The government’s agreement with the Coalition for a new user-pays aged care framework sees the $76,096 cap on expenditures lifted.

And aged care recipients, who currently pay only 25% of their residential care costs and 5% of home care costs, will soon be responsible for a larger proportion of their own care — although Canberra is still debating how much.

Who covers these increases, and how high the cap is set, are important considerations.

Costs in the sector have grown substantially over the past 10 to 15 years. While users have had to pay more for their care, taxpayers have footed most of the bill. And younger taxpayers are in the frame to carry the future load

While the government now wants the cap lifted to $190,000, the Coalition is arguing for a much lower cap, which reduces the efficacy of the change.

The Australian government currently spends $16.1 billion on residential aged care, $5.6 billion on home care, and $2.9 billion on home support. Government funding for aged care has more than doubled since 2012-13.

Various factors will see costs rise sharply into the future: the ageing population, growing life expectancy, the response to the Aged Care Royal Commission and government backed wage increases for carers, to name a few.

Too often, the default has been to saddle taxpayers with the additional burden. This would not only be unfair to younger workers, it also ignores potential benefits to retirees themselves.

In reality, our tax and transfer system, which includes aged care, largely ignores the effect of accumulated wealth on a person’s ability to pay for their own needs.

Consequently, those with the least accumulated wealth, young workers, often make large transfers to those with the most wealth, retired Australians.

While government unquestionably needs to cover those who cannot afford the care they need, this does not mean government should pay for everything, maintaining retirees’ wealth intact to pass on through inflated inheritances.
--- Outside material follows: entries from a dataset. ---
8.8: 0.57 0.05 0.01 0.03 0.08 0.01 0.17 0.00 0.31 0.26
9.0: 0.54 0.05 0.01 0.02 0.08 0.00 0.18 0.00 0.29 0.25
9.2: 0.52 0.05 0.01 0.02 0.06 0.00 0.19 0.00 0.27 0.26
9.4: 0.38 0.04 0.01 0.01 0.03 0.00 0.15 0.00 0.17 0.21
9.6: 0.34 0.04 0.01 0.01 0.02 0.00 0.13 0.00 0.17 0.17
9.8: 0.33 0.04 0.01 0.01 0.02 0.00 0.10 0.00 0.14 0.19
10.0: 0.28 0.04 0.01 0.02 0.01 0.00 0.05 0.00 0.13 0.15
10.2: 0.16 0.02 0.01 0.01 0.01 0.00 0.02 0.00 0.07 0.09

Bands and density of states of S31, in its cell of 25 atoms. The gap is 0.55 eV and direct to within 0.005 eV. The valence top lies at Y with most weight on F p, and the conduction bottom at V₂ with most on Yb f. Dots are calculated levels and lines join them in order of energy; only 16 bands round the valence top were kept for each spin, and any others lie in the grey areas. Rings mark the band edges.

S40, an ordered state, has 50 atoms in the cell that was calculated.
The relaxation didn't finish. Its last structure:
P1; a 7.930, b 8.030, c 11.924, α 87.1, β 73.2, γ 79.7
La 0.034 0.604 0.254
La 0.799 0.486 0.835
Yb 0.173 0.100 0.880
Yb 0.561 0.999 0.559
Yb 0.563 0.503 0.541
Yb 0.656 0.001 0.196
Ge 0.585 0.512 0.202
Ge 0.049 0.807 0.555
Ge 0.696 0.014 0.856
Ge 0.129 0.077 0.224
Ge 0.252 0.584 0.885
Ge 0.129 0.316 0.544
F 0.654 0.540 0.047
F 0.134 0.664 0.423
F 0.555 0.740 0.223
F 0.810 0.547 0.421
F 0.172 0.854 0.197
F 0.701 0.021 0.704
F 0.815 0.477 0.199
F 0.965 0.628 0.650
F 0.830 0.846 0.513
F 0.479 0.767 0.538
F 0.937 0.999 0.821
F 0.521 0.484 0.359
F 0.209 0.815 0.912
F 0.696 0.462 0.672
F 0.877 0.803 0.155
F 0.894 0.098 0.232
F 0.030 0.610 0.871
F 0.716 0.790 0.854
F 0.457 0.028 0.903
F 0.165 0.111 0.067
F 0.615 0.976 0.373
F 0.111 0.301 0.243
F 0.937 0.276 0.944
F 0.606 0.282 0.184
F 0.470 0.565 0.902
F 0.370 0.062 0.203
F 0.644 0.236 0.521
F 0.061 0.279 0.711
F 0.347 0.021 0.716
F 0.165 0.547 0.039
F 0.085 0.045 0.375
F 0.660 0.238 0.861
F 0.300 0.433 0.570
F 0.313 0.129 0.516
F 0.357 0.527 0.204
F 0.696 0.004 0.009
F 0.278 0.353 0.860
F 0.343 0.613 0.732
La has 8 or 9 F at 2.33–2.55 Å; Yb has 7 F at 2.05–2.52 Å; Ge has 3 or 6 F at 1.76–1.93 Å.
By those neighbours, no two La share an anion; the Yb polyhedra share corners with one another and form chains; no two Ge share an anion. All the bonds between cations and anions together form a three-dimensional network.
Volume 14.30 Å³/atom. Energy +9.9 meV/atom above DFT's lowest, where the learned potential had +5.7 above its own lowest of these.
On the final k-mesh, 2×2×1, the largest force is 0.069 eV/Å.
The gap is 0.26 eV, and direct to within 0.005 eV.
The valence top lies at k = (0.500, 0.000, 0.000) in the calculated cell's axes in the down spin, and is 42% F p, 38% Ge s, 13% Ge p and 4% Yb f. Its inverse masses along x, y and z are 0.10, 0.36 and 0.00 per electron mass.
The conduction bottom lies at k = (0.500, 0.500, 0.000) in the calculated cell's axes in the down spin, and is 97% Yb f. Its inverse masses along x, y and z are 0.01, 0.00 and 0.00 per electron mass.
The net moment's size is 3.98 μB for the 50 atoms, with Yb 0.88 to 0.91 in the atoms' spheres.
The relaxation and the bands in r²SCAN+rVV10 took 21904 s on 60 CPU cores (Intel(R) Xeon(R) Processor), not counting earlier runs of it.

S42, an ordered state, has 50 atoms in the cell that was calculated.
The relaxation didn't finish. Its last structure:
P1; a 5.251, b 8.294, c 16.618, α 92.5, β 90.5, γ 91.0
La 0.296 0.027 0.404
La 0.281 0.501 0.118
Yb 0.792 0.017 0.877
Yb 0.303 0.386 0.818
Yb 0.781 0.501 0.640
Yb 0.793 0.673 0.305
Ge 0.777 0.037 0.595
Ge 0.823 0.593 0.972
Ge 0.304 0.813 0.728
Ge 0.787 0.213 0.240
Ge 0.287 0.044 0.053
Ge 0.285 0.547 0.466
F 0.348 0.649 0.795
F 0.096 0.518 0.917
F 0.108 0.532 0.559
F 0.469 0.388 0.699
F 0.966 0.010 0.501
F 0.875 0.258 0.601
F 0.575 0.507 0.523
F 0.965 0.426 0.747
F 0.510 0.095 0.528
F 0.271 0.976 0.667
F 0.556 0.191 0.826
F 0.796 0.754 0.904
F 0.856 0.431 0.040
F 0.119 0.910 0.807
F 0.599 0.895 0.772
F 0.612 0.471 0.907
F 0.055 0.208 0.862
F 0.015 0.716 0.687
F 0.499 0.702 0.655
F 0.648 0.884 0.364
F 0.462 0.562 0.374
F 0.554 0.662 0.029
F 0.062 0.268 0.180
F 0.455 0.994 0.953
F 0.323 0.262 0.027
F 0.046 0.707 0.035
F 0.828 0.408 0.293
F 0.970 0.038 0.996
F 0.758 0.024 0.190
F 0.986 0.138 0.318
F 0.331 0.759 0.486
F 0.243 0.335 0.445
F 0.584 0.310 0.168
F 0.128 0.820 0.322
F 0.985 0.586 0.416
F 0.509 0.181 0.301
F 0.494 0.653 0.216
F 0.980 0.626 0.192
La has 8 F at 2.25–2.66 Å; Yb has 7 F at 2.11–2.30 Å; Ge has 3 or 6 F at 1.75–1.91 Å.
By those neighbours, no two La share an anion; the Yb polyhedra share corners with one another and form isolated groups and chains; no two Ge share an anion. All the bonds between cations and anions together form a three-dimensional network.
Volume 14.46 Å³/atom. Energy +9.8 meV/atom above DFT's lowest, where the learned potential had +5.8 above its own lowest of these.
On the final k-mesh, 3×2×1, the largest force is 0.069 eV/Å.
The gap is 0.42 eV, and direct.
The valence top lies at k = (0.333, 0.500, 0.000) in the calculated cell's axes in the up spin, and is 42% F p, 38% Ge s, 13% Ge p and 3% Yb f. Its inverse masses along x, y and z are 0.19, 0.04 and 0.00 per electron mass.
The conduction bottom lies at k = (0.333, 0.500, 0.000) in the calculated cell's axes in the up spin, and is 96% Yb f and 3% F p. Its inverse masses along x, y and z are 0.01, 0.01 and 0.00 per electron mass.
The net moment's size is 2.00 μB for the 50 atoms, with Yb -0.89 to 0.91 in the atoms' spheres.
The relaxation and the bands in r²SCAN+rVV10 took 14307 s on 60 CPU cores (AMD EPYC), not counting earlier runs of it.

S69, an ordered state, has 25 atoms in the cell that was calculated.
Relaxed:
P1; a 5.173, b 8.356, c 8.587, α 89.9, β 73.5, γ 88.1
La 0.553 0.509 0.268
Yb 0.304 0.996 0.780
Yb 0.872 0.627 0.653
Ge 0.628 0.997 0.153
Ge 0.230 0.432 0.957
Ge 0.949 0.195 0.491
F 0.933 0.362 0.629
F 0.972 0.538 0.886
F 0.486 0.335 0.031
F 0.841 0.600 0.411
F 0.509 0.963 0.966
F 0.661 0.772 0.166
F 0.958 0.352 0.114
F 0.283 0.608 0.507
F 0.979 0.004 0.011
F 0.968 0.032 0.359
F 0.566 0.806 0.663
F 0.227 0.260 0.832
F 0.244 0.596 0.090
F 0.213 0.101 0.565
F 0.700 0.106 0.658
F 0.482 0.520 0.794
F 0.026 0.830 0.743
F 0.203 0.305 0.346
F 0.679 0.291 0.426
La has 8 F at 2.27–2.61 Å; Yb has 7 F at 2.11–2.32 Å; Ge has 3 or 6 F at 1.75–1.91 Å.
By those neighbours, no two La share an anion; the Yb polyhedra share corners with one another and form chains; no two Ge share an anion. All the bonds between cations and anions together form a three-dimensional network.
Volume 14.23 Å³/atom. Energy +9.8 meV/atom above DFT's lowest, where the learned potential had +7.2 above its own lowest of these.
On the final k-mesh, 5×3×3, the largest force is 0.040 eV/Å.
The gap is 0.78 eV, and the smallest direct one 0.81 eV.
The valence top lies at T_2 in the up spin, and is 39% F p, 36% Ge s, 12% Ge p and 10% Yb f. Its inverse masses along x, y and z are 0.20, 0.02 and 0.03 per electron mass.
The conduction bottom lies at Γ in the down spin, and is 98% Yb f. Its inverse masses along x, y and z are 0.06, 0.02 and 0.00 per electron mass.
The net moment's size is 2.00 μB for the 25 atoms, with Yb 0.90 to 0.91 in the atoms' spheres.
The relaxation and the bands in r²SCAN+rVV10 took 14501 s on 16 CPU cores (AMD EPYC), not counting earlier runs of it.

S78, an ordered state, has 50 atoms in the cell that was calculated.
The relaxation didn't finish. Its last structure:
P1; a 5.235, b 8.251, c 16.454, α 91.9, β 90.4, γ 91.0
La 0.295 0.003 0.402
La 0.259 0.497 0.122
Yb 0.808 0.994 0.881
Yb 0.310 0.354 0.806
Yb 0.793 0.491 0.628
Yb 0.778 0.337 0.299
Ge 0.802 0.041 0.599
Ge 0.806 0.553 0.960
Ge 0.315 0.793 0.730
Ge 0.304 0.014 0.062
Ge 0.302 0.500 0.456
Ge 0.801 0.799 0.240
F 0.372 0.615 0.789
F 0.981 0.480 0.873
F 0.140 0.517 0.553
F 0.508 0.367 0.692
F 0.059 0.993 0.526
F 0.809 0.259 0.562
F 0.601 0.546 0.511
F 0.013 0.368 0.715
F 0.582 0.980 0.514
F 0.271 0.971 0.679
F 0.606 0.184 0.826
F 0.734 0.733 0.908
F 0.890 0.384 0.019
F 0.123 0.862 0.816
F 0.606 0.877 0.776
F 0.521 0.450 0.918
F 0.102 0.167 0.861
F 0.029 0.696 0.685
F 0.513 0.698 0.652
F 0.643 0.848 0.335
F 0.474 0.489 0.361
F 0.607 0.623 0.042
F 0.089 0.326 0.216
F 0.479 0.001 0.961
F 0.325 0.239 0.052
F 0.094 0.650 0.000
F 0.879 0.601 0.280
F 0.993 0.006 0.000
F 0.749 0.988 0.198
F 0.930 0.143 0.366
F 0.253 0.711 0.442
F 0.354 0.289 0.470
F 0.603 0.386 0.184
F 0.104 0.868 0.284
F 0.003 0.450 0.406
F 0.459 0.178 0.310
F 0.504 0.712 0.199
F 0.975 0.727 0.151
La has 8 F at 2.28–2.69 Å; Yb has 7 F at 2.10–2.30 Å; Ge has 3 or 6 F at 1.74–1.91 Å.
By those neighbours, no two La share an anion; the Yb polyhedra share corners with one another and form isolated groups and chains; no two Ge share an anion. All the bonds between cations and anions together form a three-dimensional network.
Volume 14.20 Å³/atom. Energy +11.2 meV/atom above DFT's lowest, where the learned potential had +7.4 above its own lowest of these.
On the final k-mesh, 3×2×1, the largest force is 0.070 eV/Å.
The gap is 0.31 eV, and direct.
The valence top lies at k = (0.333, 0.500, 0.000) in the calculated cell's axes in the down spin, and is 42% F p, 38% Ge s and 14% Ge p. Its inverse masses along x, y and z are 0.14, 0.06 and 0.01 per electron mass.
The conduction bottom lies at k = (0.333, 0.500, 0.000) in the calculated cell's axes in the down spin, and is 97% Yb f. Its inverse masses along x, y and z are 0.02, 0.02 and 0.00 per electron mass.
The net moment's size is 3.99 μB for the 50 atoms, with Yb 0.89 to 0.91 in the atoms' spheres.
The relaxation and the bands in r²SCAN+rVV10 took 18963 s on 60 CPU cores (Intel(R) Xeon(R) Processor), not counting earlier runs of it.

Moreover, a system dominated by government funding and provision distorts incentives and robs ageing Australians of choice.

Most blatant is the exclusion of the vast majority of home equity from consideration in the means test. The current system only considers the first $200,000 of equity in the family home.

However, the average pensioner has almost $650,000 in home equity, and approximately 10% have $1 million or more. Self-funded retirees have even more wealth tied up in property, with the average exceeding $1 million.

Of those over 75, 80% own their own home, a major store of wealth that could boost living standards.

Means testing, both for the pension and aged care contributions, disincentivises retirees from accessing this resource.

Further, stamp duty and other transaction costs eat away at the capital of older Australians who downsize.

When surveyed, most retirees expressed a strong desire to ‘age in place’, that is stay in their local community near their support networks. Yet, a lack of nearby age-appropriate options means those who wish to downsize are forced to move further away.

Instead, many remain in large homes until it becomes unmanageable and they must move to residential care.

Retirees would likely find that not only would they have a better quality-of-life if they could transition to more age-appropriate housing, their care needs may be lower. Home-based care might become a more viable option, delaying the transition into residential care.

Unfortunately, NIMBY zoning policies restrict developers from building diverse housing in places where people currently live. Stereotypically, advocates for housing density point to the young family who can’t break into the market, but older Australians seeking to downsize also face limited options.

We can do better, but only if we are willing to access all options.

Expecting taxpayers — and specifically the coming generations — to foot the bill for spiraling aged care costs, just to avoid politically difficult conversations about independent retirement, only exacerbates generational inequality.

The reforms being discussed move us toward addressing the imbalances in our aged care system and relieving the coming burden on young people. In reality, the kind of care older Australians want is expensive, so they should have to contribute to meet its cost.

A system that promotes financial self-sufficiency among retirees is one that is future proof. It won’t fall apart because following generations are smaller than their predecessors.

For the sake of old and young, legislation should encourage downsizing and ensure our aged care system is sustainable for future generations.

Emilie Dye is a Research Analyst for the Centre for Independent Studies’ Intergenerational Program.